To be honest, I may not have been too happy about the whole idea of “going shopping,” not one of my favorite pastimes. But the K-Mart experience I found to be especially annoying. We were looking at window shades, and I was frustrated by the need to decide among so many choices.

Rotating Blue Light

Just as I was trying to help make a decision, a blue, rotating light began to spin on the ceiling near us and a loud, animated voice announced the arrival of the “blue light special.” That did it. I threw down the window shade I was holding and tramped out of the store.

Ok, so I may have overreacted – and I’ve now grown accustomed to the K-Marts, Wal-marts and Targets – but I believe that U.S. consumerism was out-of-control then and is even more so now. It is, in my opinion, a major distraction for people searching for God and a barrier between us and an appreciation for the plight of God’s poor.

Life’s blue-light special is the discovery of God’s love and generosity. Just think what it would mean if we took God seriously. The antithesis of a K-Mart experience, we would feel God’s presence and have peace – with ourselves and others.

Let’s face it, we’re inundated with consumer messages, so much so that we’re mostly unaware of them. I watch a lot of baseball, and baseball broadcasts are among the worst on TV in the number of ads per program. Three or four ads are crammed into each half inning of a nine-inning game. And ads fill the screen during every pitching change, every time there’s the slightest break in the action.

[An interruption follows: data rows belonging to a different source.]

DFT results

HSE06 hybrid DFT run on ZrAsBr, two-dimensional (2D) nanosheet finished: calculated band gap = 2.53 eV
DFT (PBEsol) run on Pb2ZrNbO6 (R3m) finished: calculated band gap = 0.00 eV
DFT (PBE) run on orthorhombic Ti2ZrHfSe8 (Pmm2, No. 25) finished: calculated band gap = 0.00 eV
GW (G₀W₀@PBE) run on α-SnS finished: calculated band gap = 1.27 eV [measured: band gap = 1.1 eV (herzenbergite, indirect)]
DFT (PBE) run on SnTi3Se8, two-dimensional (2D) nanosheet, -1% biaxial strain in its plane finished: calculated band gap = 0.00 eV
DFT (PBEsol) run on orthorhombic Ag2NiPd (Pmmm, No. 47), +1.6% biaxial strain in the (010) plane finished: calculated band gap = 0.00 eV
revPBE+D3 run on CuCd4P3 (P-6m2), at 1 GPa finished: calculated band gap = 0.00 eV
PBEsol+U run on spinel LiTi2O4 (Fd-3m), +1.5% biaxial strain in the (001) plane finished: calculated band gap = 0.00 eV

Ads are almost always manipulative. In a review of his new book, “The Market as God” in the National Catholic Reporter, Harvey Cox – among the country’s most famous and respected Protestant theologians – writes that our veneration of stuff is among the modern substitutes for religion. Unlike religion, however, ads engage only our emotions.

Cox is paraphrased as saying that “the quick delivery of multitudinous digital images and messages to our brains via televisions, tablets and cell phones communicates to our emotional selves rather than to our analytical and reflective selves.”

Ads target our weaknesses, not our strengths. If you have any doubt where young people AREN’T getting their news these days, tune in to a network evening news program. An overwhelming amount of advertising is from drug companies, appealing to older audiences.

The ads don’t explain the nature of the drug or even tell you why you need it. That would elicit a rational response. No, they generally show older people playing in a swimming pool, throwing a ball on a beach or running a marathon. The idea is that the drug being pedaled will keep you young and help you avoid death.

“…The market has taught us to speak the language of feelings and to imitate the people we see in our mass media,” the article says.

So, what’s so wrong with consumerism and what does it have to do with the skeptic’s search for God?

Worship of False Gods
Consumerism is the modern version of the worship of false gods, condemned so vehemently in the Hebrew Bible. It distracts us from the search for God and replaces the quest for God-like values with the pursuit of stuff.

“The great danger in today’s world, pervaded as it is by consumerism, is the desolation and anguish born of a complacent yet covetous heart, the feverish pursuit of frivolous pleasures, and a blunted conscience,” writes Pope Francis in his encyclical “The Joy of the Gospel.”

“Whenever our interior life becomes caught up in its own interests and concerns, there is no longer room for others, no place for the poor. God’s voice is no longer heard, the quiet joy of his love is no longer felt, and the desire to do good fades.”